During a mystery shopping exercise with 237 of its members – a regular exercise to help build on the strengths of the network and establish where there is room for improvement – no fewer than 87% did not ask if the client wanted to book following a consultation, leaving, if my maths is correct, barely one in three who did pose the question and request a deposit.

Furthermore, 40% of agents did not ask for the customer’s details. Of those who did, 84% did not follow up with a phone call.

Credit must go to Travelscene for releasing those figures so publicly before an audience containing many preferred suppliers, who trust in agents to sell their product. I know one or two who found those statistics worrying.

I thought it was a staggering result, though not, we were told, particularly unusual in the travel retail environment.

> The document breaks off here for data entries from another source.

Output of a DFT surrogate for materials that may not exist:

Task: estimate the ML-r2SCAN + SOC result for TlPaZrO5 (thallium protactinium zirconium oxide) (space group C2/c).
Answer: r2SCAN gap with the coupling 2.8 eV

Q: What does ML-r2SCAN + SOC give for BrH9O5Si10 (space group P-1)?
A: The r2SCAN gap with the coupling is 2.8 eV.

Q: What does ML-r2SCAN + SOC give for Ba4SbP7Se16 (space group P-1)?
A: The r2SCAN gap with the coupling is 1.7 eV.

Q: What does ML-r2SCAN + SOC give for Cs2Rb4CdHgH10 (space group R3)?
A: The r2SCAN gap with the coupling is 3.0 eV.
Estimates, from a fitted model

Columns: ML-estimated Young's modulus E [GPa]; ML-estimated formation enthalpy [eV/atom]; ML-estimated Debye temperature [kelvin]
YSiB2Co6 | 240 -0.43 509
MoTaV | 180 -0.11 326
TaNb4HN4 | 390 -1.07 488
Co2Te | 80 -0.07 246
Ba2GaNbO6 | 220 -3.02 460
Er₂Ho₂Ce₂Ge₆S₂₁ | 63 -1.35 272
Fe0.9Co0.1Si | 300 -0.37 664
Y₃Co₃.₃₄Al₀.₆₆ | 90 -0.28 282
Ti₀.₄₇V₀.₅₃C | 480 -0.76 915
Ba₃AlN₃ | 64 -0.93 241
Mo₂IrS [#194] | 210 -0.38 305
ZrSiCu₂ | 200 -0.53 388
ClTcV | 100 -0.74 300
Ta₀.₇₉Mn₂.₂₁ | 240 -0.13 379
AlSi3CO | 220 -0.75 713
LiSnPt₂ | 110 -0.67 223
Mo₀.₉W₀.₁ | 350 -0.02 443
Ni1.7Rh0.3C0.985 [P-3m1] | 210 -0.01 434
Hf₀.₅₃Nb₀.₄₇B₂ | 559 -0.94 757
CeMg₂Ge₂ | 100 -0.61 314
YGdYbLuSi₄O₁₄ [#12] | 180 -3.54 482
Tb(LiTe)₃ | 48 -1.32 219
La0.23Ho2.77SbO7 | 220 -3.31 453
N₀.₉₉₇₅Pt₀.₀₀₂₅ | 3.1 0.06 81.7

Let’s be generous. It’s possible that a few agents just happened to have been off their game, stuck in a bad day after a few too many shandies the night before. God knows I’ve had enough of those.

But even if that were true, it can’t disguise a fundamental flaw in the selling process.

Being a travel agent is a demanding job, I have no doubt. The depth of knowledge, not only of destinations, but of technology systems, airline codes, the myriad fare classes – the list goes on – is immense.

But as Travelscene’s general manager David Padman quite rightly said, that information and knowledge goes to waste if there is zip to show at the end of it. He should know. He was a travel agent and can speak with some authority.

Not that it’s easy to sell and, essentially, ask for money. As a backpacker, I once went door to door charity collecting and loathed every minute of it. I made a few dollars in commission bought a couple of beers and promptly quit. It wasn’t for me, however genuinely worthy the cause.

But asking for the sale – asking for the money – is part of the game. Perhaps with these figures in mind, Travelscene included a ‘closing the sale’ workshop at its conference in Alice Springs, presented by sales and marketing expert Anthony Bonnici (who, incidentally, stepped back on stage later in the night as vocals in the conference band).

It was a fascinating insight into the psychology behind some of our behaviour, and went some way to explain perhaps why agents, and other people in the sales game, struggle to cross the finishing line.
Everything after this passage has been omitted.